● **AIM OF THE EXERCISE**:
Your answer must consist of exactly the lines below, starting with the line with "We ran r²SCAN on GaYN₂" and going on through the line with "We ran HSE06 on Mo₂W₂Si₇Ge", and nothing else.

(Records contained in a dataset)
* Sc2AlGaN4 [Cm]: PBEsol (remark: doubtful: it includes the strain energy of another functional's geometry) energy of mixing from ScAlN2 and ScGaN2 in the C2/m structure 2.713 meV/atom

## Bi3InSb2Te9, Va_Te (q = 0) center (site 2 of 9) in a sheet, 30-atom supercell
HISS results
electron affinity: 4.41 eV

The (10-14) surface of GaF3 (space group R-3c) (ending in F over GaF, from the bulk band edges) was studied in DFT-r2SCAN, where its ionisation energy equals 12.48 eV. Within r2SCAN with HSE06 band edges, a missing O atom in barium molybdate (space group #11) (site 2e at 0.8 0.25 0.79) (remark: further charges may be stable) is found to have a 0–0 transition energy for hole capture starting from charge state +1 of 2.88 eV, a d_FC (hole capture, initial charge state +1) of 0.91 eV, a mean energy of the phonons coupled to hole capture by a centre of charge +1 of 81 meV, a lower bound on the Huang–Rhys factor S for hole capture in charge state +1 of 11.3, a classical barrier ΔE_b for non-radiative hole capture in the +1 charge state of 1.06 eV and an emission peak energy for radiative hole capture in charge state +1 of 1.97 eV. Within DFT-HSE06, the (110) surface plane of brownmillerite Sr2ScGaO5 (outermost layer a half layer of Sc, subsurface SrO, from the bulk band edges) is found to have an ionisation energy of 4.37 eV. The (001) surface plane of Ba3In2O6 (space group #139) (outermost layer O, subsurface Ba, from the bulk band edges) was studied in DFT-HSE06, where its ionisation energy equals 4.97 eV.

Calculated properties

We ran PBEsol on ZrNbSi (space group Ima2) (on the lattice of ZrWSi) and found that its electron-phonon coupling constant λ is 0.355 and its electronic mean free path ℓ at 300 K is 5.892 nm.
When Cu₃Ag₂Pt (space group P2/m) is calculated with optB86b-vdW, the volume per atom is 14 A^3/atom.
We ran r2SCAN+D3(BJ) on NiO₂ (space group R3̄m) and found that its volume per atom is 10 A^3/atom.
In the lab, WSe2 (P63/mmc) at ambient pressure shows a volume of 20.26 Å³/atom (diffraction). We ran rev-vdW-DF2 on 2H-WSe₂ (space group P6₃/mmc) (at 1 GPa) and found that its volume per atom is 20 A^3/atom.
When Au₃Pt (space group Pmmm) is calculated with HSE06, the theoretical E_gap is 0.0 eV.
We ran PBEsol on Sn4Te3Se (space group C2) and found that its theoretical E_gap is 0.0 eV.
When ZnCl2 (space group I-42d) is calculated with PBEsol (remark: without LO-TO splitting), the highest optical phonon frequency at Γ is 303 cm-1.
When K₃RbN₄F₂ (space group Cm) (at 5 GPa) is calculated with HSE06, the N(E) within ~0.2 eV of E_F is 0.333 states/eV per atom.
We ran PBEsol on Ag₅ScSi (space group P4/mmm) (at the lattice parameters of ScPt₅Si) and found that its resistivity ρ at 300 K is 12 μΩ-cm.
We ran GFN1-xTB (tight binding) on Al₄NAs₃ (space group Amm2) (under biaxial strain of +3% in the (010) plane) (remark: doubtful: it relaxed to a cell whose proportions differ from the given one's by over 8%) and found that its lowest ω_opt(Γ) (< 0 if imaginary) is 35.08 cm-1.
When CdSrOSe (space group P6₃mc) is calculated with HSE06, the theoretical E_gap is 2.5 eV.
We ran MACE-MPA-0 (machine-learned potential) on PbAl₄ (space group I4/m) and found that its volume per atom is 20 A^3/atom.
When Na₃HCl₂ (space group P3̄m1) is calculated with HSE06+BSE, the lowest direct exciton binding energy is 1.492 eV, the spectral position of the lowest-energy bright exciton is 4.080 eV and the refractive index n at 589 nm with electron-hole interaction is 1.861.
We ran r²SCAN on SnGeSi₄ (space group P3m1) (-0.8% strain applied along the [0001] axis) (remark: without LO-TO splitting) and found that its highest optical phonon frequency at Γ is 497 cm-1.
We ran r²SCAN on GaYN₂ (space group P4̄m2) and found that its formation energy per atom is -1.0 eV per atom.
When Mo₂LaSi₂C (space group P4/mmm) is calculated with PET-OMAD-S (machine-learned potential), the G_VRH is 90.14 GPa, the Young's modulus E in the Hill approximation is 227.5 GPa, the elastic stiffness coefficient c11 is 349.6 GPa, the elastic stiffness coefficient c12 is 81.37 GPa, the elastic stiffness coefficient c13 is 84.95 GPa and the elastic stiffness coefficient c33 is 248.8 GPa.
When CdSrBa₂S₄ (space group P2/m) is calculated with PBEsol, the volume per atom is 27 A^3/atom.
We ran PET-OMat-S (machine-learned potential) on GaAg₃La₂ (space group Cm) and found that its volume per atom is 24 A^3/atom.
We ran r²SCAN on Zn₂CdBeTe₄ (space group Cm) and found that its volume per atom is 29 A^3/atom.
We ran HSE06 on Mo₂W₂Si₇Ge (space group I4mm) and found that its volume per atom is 13 A^3/atom.
When Ga5Al3Sb4As4 (space group Amm2) is calculated with LDA (remark: doubtful: it includes the strain energy of another functional's geometry), the formation energy per atom is -0.2 eV per atom.
When CdMgSSe (space group P4/mmm) is calculated with WC, the lowest ω_opt(Γ) (< 0 if imaginary) is 53.09 cm-1.
We ran PBEsol on CdNa₂I₄ (space group Cmmm) and found that its volume per atom is 36 A^3/atom.
We ran HSE06 on NiCoGeSi₃ (space group R3m) (+1.6% strain along [0001], no Poisson relaxation) and found that its theoretical E_gap is 0.0 eV.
Calculated properties

Ba3GaN4Ti in C2 by r2SCAN meta-GGA -> density 5.35 g/cm³, energy above competing phases 33 meV/atom, cohesive energy 4.69 eV/atom
AgO5TiV in Pnma by r2SCAN meta-GGA -> density 4.51 g/cm³, energy above competing phases 24 meV/atom, cohesive energy 5.69 eV/atom
CsNaSi4Sr in P213 by r2SCAN meta-GGA -> density 2.85 g/cm³, energy above competing phases 36 meV/atom, cohesive energy 3.40 eV/atom
IrMo3Te5 in P-1 by r²SCAN+rVV10 -> density 7.53 g/cm³, energy above competing phases 32 meV/atom, cohesive energy 4.52 eV/atom, states at Fermi level 0.26 per eV per atom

First-principles data

When KMgInSb2 [P3m1, No. 156] is calculated with HSEsol, the calculated minimum direct band gap is 0.23 eV, the calculated density is 4.35 g cm⁻³ and the energy relative to competing phases is 11 meV/atom.
When RaHgSe2 [Pmc2_1, No. 26] is calculated with DFT-HSE06, the calculated minimum direct band gap is 1.57 eV.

- a-InGaZnO4 (cooling rate 3 K/ps), O atom (bonded to 1 In, 1 Ga and 1 Zn; 3.20 Å from the defect) at interstitial H (charge -1; as a hydroxyl; nearest metals In at 2.3 Å, Ga at 2.5 Å, In at 2.5 Å, Ga at 2.8 Å and Zn at 3.0 Å): r²SCAN (remark: not checked against measurements; a learned potential made the glass; metals trap two of the electrons, and in HSE06 such forms are almost never as stable as charge +1; without the cell's charged background, about 0.2 eV higher per unit of positive charge; with the core hole its sign may differ) O 1s XPS binding energy shift (initial-state approximation) referenced to the mean of all O sites in the defect-free film -0.25 eV, O 1s binding energy shift without final-state effects, relative to the same atom in the absence of the defect 0.03 eV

Computed values

tetragonal CaCu3Ga(101) surface in I4mm by DFT (PBEsol) => E_surf 0.98 J/m^2
Zn2SiO4-III in Pnma by derived from a search for surface states (r2SCAN) (remark: may differ on a face or cut of like energy) => surface-to-bulk band gap ratio (semilocal DFT) 89 %
trigonal Ta3W12ReN24 in P-31m by DFT (r2SCAN) => atomic volume 11.0 Å³/atom
tetragonal ThPd2Ge2 in I4/mmm by DFT (r2SCAN) => net spin moment 0.00 μB per atom
Dy2O3 in Ia-3, element: O by SCAN (remark: 4f moments left out) => binding energy E_b of the least strongly bound oxygen atom 7.09 eV, decrease in cell volume on removing the least strongly bound O atom -1.4 Å3, ΔM_tot of the cell on removal of one O atom 0.00 μ_B
tetragonal V2Al5Ge in P-4m2 by DFT (r2SCAN) => net spin moment 0.00 μB per atom
monoclinic CaThSi2 in C2/c by DFT (r2SCAN) => atomic volume 24.0 Å³/atom
Cu4Al4TeS7 in P1 by SCAN => mass density 3.85 g cm⁻³
Ac2O2Te in P-3m1 by DFT (r2SCAN) => bulk modulus K 79 GPa
orthorhombic Rh5IrAs3 in Amm2 by DFT (r2SCAN) => rigidity modulus 49 GPa, Young's modulus (Y) 136 GPa
trigonal CaAs2O6 in P-31m by HSEsol => calculated E_gap 6.03 eV
Fe10O11 in C2 by r2SCAN+U+rVV10 => bulk modulus K 143 GPa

First-principles data

- FrFeF6 (R-3m): DFT-HSE06 calculated energy gap 4.12 eV
- Pb5ZnS3Se3 (R3): DFT-HSE06 calculated energy gap 1.27 eV
- MgCN2 (magnesium cyanamide) (R-3m), (0001) biaxial strain, ε = -1%: GW (G0W0 from PBEsol) calculated energy gap 6.14 eV
- akimotoite (magnesium metasilicate) (R-3), sheared by +6.75% between the [11-20] and [0001] axes: DFT-r2SCAN calculated energy gap 6.98 eV; vs observed: unstrained MgSiO3 (enstatite, Pbca): band gap 8.8 eV (300 K, normal-incidence specular reflectance)
- LiO (P-6m2), at 8 GPa: GLLB-SC calculated energy gap 3.54 eV; vs observed: LiO (P63/mmc) at ambient pressure: optical gap 3.0 eV (powder, 295 K, UV/Vis diffuse reflectance)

● **WRITTEN SOLUTION**:
We ran r²SCAN on GaYN₂ (space group P4̄m2) and found that its formation energy per atom is -1.0 eV per atom.
When Mo₂LaSi₂C (space group P4/mmm) is calculated with PET-OMAD-S (machine-learned potential), the G_VRH is 90.14 GPa, the Young's modulus E in the Hill approximation is 227.5 GPa, the elastic stiffness coefficient c11 is 349.6 GPa, the elastic stiffness coefficient c12 is 81.37 GPa, the elastic stiffness coefficient c13 is 84.95 GPa and the elastic stiffness coefficient c33 is 248.8 GPa.
When CdSrBa₂S₄ (space group P2/m) is calculated with PBEsol, the volume per atom is 27 A^3/atom.
We ran PET-OMat-S (machine-learned potential) on GaAg₃La₂ (space group Cm) and found that its volume per atom is 24 A^3/atom.
We ran r²SCAN on Zn₂CdBeTe₄ (space group Cm) and found that its volume per atom is 29 A^3/atom.
We ran HSE06 on Mo₂W₂Si₇Ge (space group I4mm) and found that its volume per atom is 13 A^3/atom.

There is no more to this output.